Even before Dylan’s evangelical awakening, the songwriter looked for purposes and patterns in the sublunar world: or as Stewart puts it, demonstrated a marked propensity to “(ascribe) meaning to random events” (171). As many passages in Dylan’s Chronicles attest, the songwriter remains a strong believer in intuition, what Stewart terms in one sub-section of the chapter, “Hyperactive Agency Attribution” (157). As Stewart details in an analysis of the “mind-body dualism” so prominent in Dylan’s songwriting, Dylan never really stood a chance: he was born in error. A suspect mind-body dualism permeates all his cultural influences as a young man, from his family’s Judaism to the Christian schools he attended in Hibbing, Minnesota, to the Mississippi Delta Blues music that stirred and shaped his musical sensibilities, and that is also prominent in the work of his chief literary heroes, William Blake and the Beats.

 

That said, despite Stewart’s convictions about consciousness, he provides a remarkably generous and sensitive account of Dylan’s religious journey. He offers evidence that substantiates Michael Gray’s contention that what appeared to the singer’s mass audience to be a sudden religious conversion was, in a phrase Stewart borrows from William James, a “volitional” spiritual experience: one more step in a series of incremental acts of assent to religious belief that date back to Dylan’s first divorce (175). Unlike the static account of Dylan’s historical consciousness presented in the “Dylan and History” chapter, Stewart’s insights on the singer’s faith journey are original enough to set future research agendas for scholars.

 

To give just one example: Stewart is one of the few scholars to have noticed that Dylan’s Christian faith resulted in a radically different attitude to studio recording and record producers. Along with the “Old Adam,” the songwriter deliberately cast off the rough and ready approach to studio recording he had maintained throughout his career, regardless of the backing musicians he used.
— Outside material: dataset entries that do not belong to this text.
DFT results

a-InGaZnO<sub>4</sub> (cooling rate 270 K/ps), O atom (of a hydroxyl; neighbours Zn at 2.01 Å (which has 4 O), Zn at 2.06 Å (4 O), In at 2.34 Å (6 O); H at 0.968 Å; 0.97 Å from the defect) at interstitial H (charge -1; as a hydroxyl; nearest metals Zn at 2.6 Å, Zn at 2.7 Å, Zn at 2.8 Å, In at 2.9 Å and In at 3.3 Å) / LAK on r2SCAN geometries (remark: such values missed their lab check; a learned potential made the glass; metals trap two of the electrons, and in HSE06 such forms are almost never as stable as charge +1; includes a lasting rearrangement of the glass) / ¹⁷O QCC (C_Q) -6.84 MHz / asymmetry parameter η of the electric field gradient tensor 0.44
amorphous Ga-Zn oxide (Ga:Zn = 5:1), O atom (bonded to 2 Ga and 1 Zn at 1.87 to 1.88 Å), defect-free, quenched sample 2 / HSE06 on r2SCAN geometries (remark: such values missed their lab check; a learned potential made the glass) / ¹⁷O QCC (C_Q) 5.60 MHz
amorphous InGaZnO_x (In/Ga/Zn molar ratio 5/1/3), O atom (bonded to 3 In and 1 Zn; 2.71 Å from the defect) at interstitial H (charge -1; as H on metal; nearest metals Zn at 1.6 Å, Zn at 1.7 Å, Zn at 2.9 Å, In at 2.9 Å and Ga at 3.0 Å) / LAK on r2SCAN geometries (remark: such values missed their lab check; a learned potential made the glass; usually not the lowest form at this charge) / ¹⁷O QCC (C_Q) -1.30 MHz
amorphous In-Zn oxide (In:Zn = 1:3), O atom (bonded to 1 In and 3 Zn; 3.75 Å from the defect) at an O vacancy holding two H (charge +2; as one H on metal and a hydroxyl; the missing O was bonded to 1 In and 3 Zn; nearest metals Zn at 2.0 Å, Zn at 2.3 Å, Zn at 2.4 Å, In at 2.4 Å and Zn at 3.2 Å) / DFT (r2SCAN) (remark: such values missed their lab check; a learned potential made the glass) / ¹⁷O QCC (C_Q) 2.06 MHz / asymmetry parameter η of the electric field gradient tensor 0.78
amorphous In-Ga-Zn oxide (In:Ga:Zn = 2:1:1), O atom (bonded to 4 In; 2.72 Å from the defect) at interstitial H (charge -1; as H on metal; nearest metals Zn at 1.6 Å, In at 2.0 Å, In at 2.4 Å, Zn at 2.8 Å and Ga at 3.7 Å) / HSE06 on r2SCAN geometries (remark: such values missed their lab check; a learned potential made the glass; usually not the lowest form at this charge; includes a lasting rearrangement of the glass) / ¹⁷O QCC (C_Q) 1.72 MHz
amorphous form of Ga<sub>2</sub>O<sub>3</sub>, O atom (bonded to 3 Ga at 1.85 to 2.13 Å), pristine, quenched model 3 / LAK on r2SCAN geometries (remark: such values missed their lab check; a learned potential made the glass; the sign means little, as η is near 1) / ¹⁷O QCC (C_Q) -3.15 MHz
amorphous In-Zn mixed oxide with a molar In-to-Zn ratio of 2:1, O atom (bonded to 2 In and 2 Zn; 3.97 Å from the defect) at an O vacancy holding one H (charge -1; as H on metal; the missing O was bonded to 3 In and 1 Zn; nearest metals Zn at 1.8 Å, In at 1.8 Å, In at 2.2 Å, Zn at 2.9 Å and In at 3.2 Å) / LAK on r2SCAN geometries (remark: such values missed their lab check; a learned potential made the glass; it may ionize in a larger cell; metals trap two of the electrons, and in HSE06 such forms are almost never as stable as charge +1; the sign means little, as η is near 1) / ¹⁷O QCC (C_Q) 3.09 MHz
amorphous In-Ga mixed oxide with a molar In-to-Ga ratio of 2:1, O atom (bonded to 3 In at 2.05 to 2.10 Å), pristine, quenched model 2 / HSE06 on r2SCAN geometries (remark: such values missed their lab check; a learned potential made the glass) / ¹⁷O QCC (C_Q) 5.64 MHz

As Stewart observes, for most of his career Dylan worked “as quickly as possible to capture the feel of a song even at the expense of audio or technical fidelity” (177). However, the singer sought the help of celebrated producer and recording engineers Jerry Wexler and Barry Beckett to record his Gospel music albums, Slow Train Coming (1979) and Saved (1980), and worked alongside a stellar group of musicians to craft “unexpectedly meticulous recordings.” Not only is Dylan’s new-found commitment to high fidelity recording “unexpected,” it is arguably unprecedented, fully as “shocking” as his sudden conversion; John Wesley Harding (1968), recorded as Stewart notes, “in just twelve hours with an out of tune acoustic guitar and no overdubs” is atypical but far closer to Dylan’s “norm” for studio performance (141). The recording process for Shot of Love (1981), the final album in the so-called “Gospel Trilogy,” was much more contentious than was the case with the previous two records, with Dylan assuming his old assertive role in the studio process, hiring and discarding different record producers, and rejecting co-producer Chuck Plotkin’s final mixes of the album’s songs. Still, the singer’s paramount concern with getting the sound of the record right substantiates Stewart’s claim that Dylan’s new religious convictions also transformed his studio aesthetic. Dylan’s search for spiritual authenticity apparently led him to embrace the artifice of studio recording, or at the very least, take the studio process more seriously than he had before. Much more can be said about this fascinating paradox.

 

Although Stewart’s concerns for methodological correctness sometimes result in missteps, Dylan, Lennon, Marx, and God will be a valuable resource for anyone interested in the history of Dylan’s political and religious ideas. As a compendium, the study provides an especially useful introduction for those who want to know more about Dylan’s art and career, but it also contains insights to inspire seasoned scholars and Dylanologists to take a fresh look at their subject. The dual focus on Dylan and Lennon makes it especially valuable for anyone interested in learning more about the production and reception of 1960s popular music and its relation to the politics, back in the day when rock music was pop music.